My Rhubarb has Flowers, Now What?
(Delaware County Iowa)
Every year we have cut the flowers out of the rhubarb.
This year someone told me to let them go and it would be stronger. Now my wonderful patch has these ugly flowers and the plants do not look good.
What can I do so the will recover for next year?
Luckily, rhubarb is a fairly hardy plant, and it should recover for next year. However, your plants are probably not looking so great because all the energy of the plant has gone into producing all those flowers.
Cut out the flowers and feed the plants with fish emulsion and seaweed liquid fertilizer afterwards. Also dig in some blood and bone.
Here is a good, all-round recipe that is good for all your vegetables, not just rhubarb.
1 part fish emulsion
2 parts kelp (dried, powdered seaweed)
10 parts dried farmyard manure
50 part water
Mix in a large container.

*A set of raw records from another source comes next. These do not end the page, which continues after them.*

First-principles data

compound, symmetry, system, functional, lattice constant a [Å], lattice constant b [Å], lattice constant c [Å], mean distance from the doped site to its 10 nearest neighbours [Å], change in volume per atom [%]
Ti7Sn4, C2/m, "Ga substituting for Sn (10-fold site), 1 in 12", r²SCAN, 9.844, 5.687, 8.055, 2.759, -1.132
First-principles data

| Compound | Symmetry | Case | Functional | Result |
|---|---|---|---|---|
| hexagonal K6InTe4Cl | P63mc, no. 186 | - | r2SCAN | refractive indices for light polarised (across c) 1.977; refractive indices for light polarised (along c) 1.999 |
| CsCl-type CsI | Pm-3m, no. 221 | - | r²SCAN+rVV10 | rms displacement along one axis at 298 K (Cs) 0.169 Å; rms displacement along one axis at 298 K (I) 0.158 Å |
| monoclinic TeSeO4 | Cc, no. 9 | electron transport | HSE06 + SOC | highest power factor over relaxation time (300 K) 17 ×10¹⁰ W/(m K² s); highest power factor over relaxation time (600 K) 36 ×10¹⁰ W/(m K² s); highest power factor over relaxation time (900 K) 54 ×10¹⁰ W/(m K² s) |
| cubic NaWO3 | Pm-3m, no. 221 | - | r2SCAN | states at Fermi level with spin-orbit coupling 0.19 per eV per atom; cohesive energy with spin-orbit coupling 5.72 eV/atom |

Cover. Leave to stand for 2 days, stirring occasionally.
To use pour half a pint around each of your plants and the other pint over the leaves. The best way to do this is to take a small tree branch and dip it into the brew and flick it over the leaves until it is finished. Apply twice during the growing season.
Do not use the leaves for a week after application, and wash and rinse well.
Summer is the time to feed your rhubarb plants anyway, as they are heavy feeders, and so by giving them a good feed after removing the flowers will definitely help.
So what should you do with the flowers now that you have removed them?
Well, they do make an attractive dried arrangement if you cut them and then hang them upside to dry out before using.
You can also eat the rhubarb flowers. Making sure that you just have the flowers, soak for 30 minutes in salted water. Remove and drain.
Make a thin batter and dip the flowers into the batter and deep fry. Remove from the fat, dip into sugar and eat.